Someone who is/was self-aware would not speak in terms of superiority, would they? Would they compare their self to others or would they simply work at becoming what they could in an ongoing way?
But wanting to become “real” at first needs to be seen then I rather think it does become a choice, a willingness to become.
Overcompensation is a matter of not seeing the forest for the trees, of acting from unconscious need, like trying to fill a cup which has a hole in it.
Why would anyone want to accept their self as such when they could move forward? And if someone were so inferior, could they be blamed for that? But it would take others to help them along
One can’t know that til the end. But evolution also does move forward from error. We’re all a bunch of mutants who have adapted some more than others.
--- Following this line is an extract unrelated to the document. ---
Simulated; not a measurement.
{"formula": "Cs2AgEuCl6", "space_group": "Fm-3m", "property": "magnetic ground state among collinear orders", "method": {"name": "r²SCAN+rVV10", "program": "dft", "known_error": "On compounds whose moments are Eu's in our tests, it told rightly whether a magnet has a net moment or is an antiferromagnet in 40 of 65, gave a net moment to 25 of the 51 antiferromagnets, and gave moments to all 6 that have no magnetic order. Its competing phases and elements may have used any of our builds. Put on one zero, their energies agreed within 0.13 meV per atom in nine of ten, but about one magnetic run in fifty ended in another state."}, "notes": ["The moments are spins alone, and a site's is that within a sphere whose radius is about 0.4 of its atom's shortest bond.", "The polarisation is averaged over about 0.1 eV.", "r²SCAN can make the volume of a compound of divalent Eu 5% too small. It also binds trivalent Eu too weakly, by about 0.6 eV for each Eu atom beyond its usual error, in our test against measurement."], "caution": "Some of these results are doubtful; see the notes after them.", "structure": {"cell": {"a": 10.683}, "sites": [["Cs", "8c", 0.25, 0.25, 0.25], ["Ag", "4a", 0, 0, 0], ["Eu", "4b", 0.5, 0.5, 0.5], ["Cl", "24e", 0.2483, 0, 0]], "relaxed_in": "r²SCAN+rVV10", "starting_structure": "a calculated one from the Alexandria database"}, "values": {"magnetic_order": "ferromagnetic", "kind_of_order_is_decided_in_this_method": false, "net_moment_μB_per_formula_unit": 6.0, "magnetisation_T": 0.23, "site_moments_μB": {"Ag": -0.14, "Eu": 6.27, "Cl": -0.04}, "spin_polarisation_at_fermi_level_percent": 100, "whole_band_gap_of_the_insulating_spin_eV": 4.71, "list_of_orders_from_another_structure_or_filling": [{"order": "parallel spins", "energy_meV_per_magnetic_atom": 0}, {"order": "spins opposed in 1/3 of the Eu–Eu pairs at 7.53 Å", "energy_meV_per_magnetic_atom": 7.6}, {"order": "spins opposed in all of the Eu–Eu pairs at 7.53 Å", "energy_meV_per_magnetic_atom": 8.4}]}, "ground_state": {"method": "r²SCAN+rVV10", "program": "dft", "energy_above_hull_meV_per_atom": 0}, "notes_on_the_results": {"notes": ["By their coarse meshes of k-points, the list's energies can be several meV off.", "The runs in the list of orders had another structure, spin state or filling of the orbitals than the ground state, so their energies don't measure the coupling of its spins.", "Its Eu has a moment of about 6 μB, which marks it as trivalent, or nearly so. The real trivalent ion has no moment in its ground state, since its orbital moment, which is left out here, cancels its spin. r²SCAN+rVV10 also puts its one empty majority-spin 4f level at or just above the Fermi level, which closes any real gap or makes it far too narrow.", "The magnetic order is undecided, since the lowest states are too close to rank with confidence. One of them has opposed spins and no net moment, and the values are for another.", "This is the lowest state found from ten collinear starts. The list's distances and energies, per Eu, are from rougher runs with fewer k-points, on one structure close to the final one. With the two compared states relaxed and with the full k-points, the best other state lies 3.7 meV per Eu higher.", "Parallel spins gain 64 meV per Eu on leaving the crystal's symmetry, under which the electrons share a degenerate level's orbitals equally. That comes from filling some of those orbitals rather than others, together with the distortion, and mostly from the filling if the atoms hardly move.", "A distortion to a lower symmetry strains the crystal by up to 0.6% and shifts atoms by up to 0.02 Å, which is averaged out in the structure that is given.", "It is a half-metal, with its gap in the minority spin. r²SCAN puts europium's filled 4f states too high, which often closes a gap, and then makes its magnetic order and spin polarisation unreliable. In that functional the crystal's electrons nearly fill whole bands, so the real one may well be a semiconductor.", "r²SCAN+rVV10 can choose the wrong magnetic order in a metal."]}}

I don’t think that that is his point. I had the impression that his point was just the opposite of what you said above. We are not the herd or the Borg.
But that’s just the beginning of the discussion. That’s looking at the shell but that shell has to be cracked open to see what’s inside.
But didn’t you just say different strokes for different folks, different predisposiitons, different moralities.
When you say “moralities” are you speaking in terms of self responding to “real” though subjective human values which might include “to do no harm as much as possible” or simply that one’s OWN way of being moral is naturally higher than that of others? In other words “How could it possibly be any other way”?! That’s just narcissism I feel.
Can you define stupid as you mean it here? Can it simply mean a different perspective, looking at things from a different lens perhaps, remaining open without feeling a need to have answers to all the questions?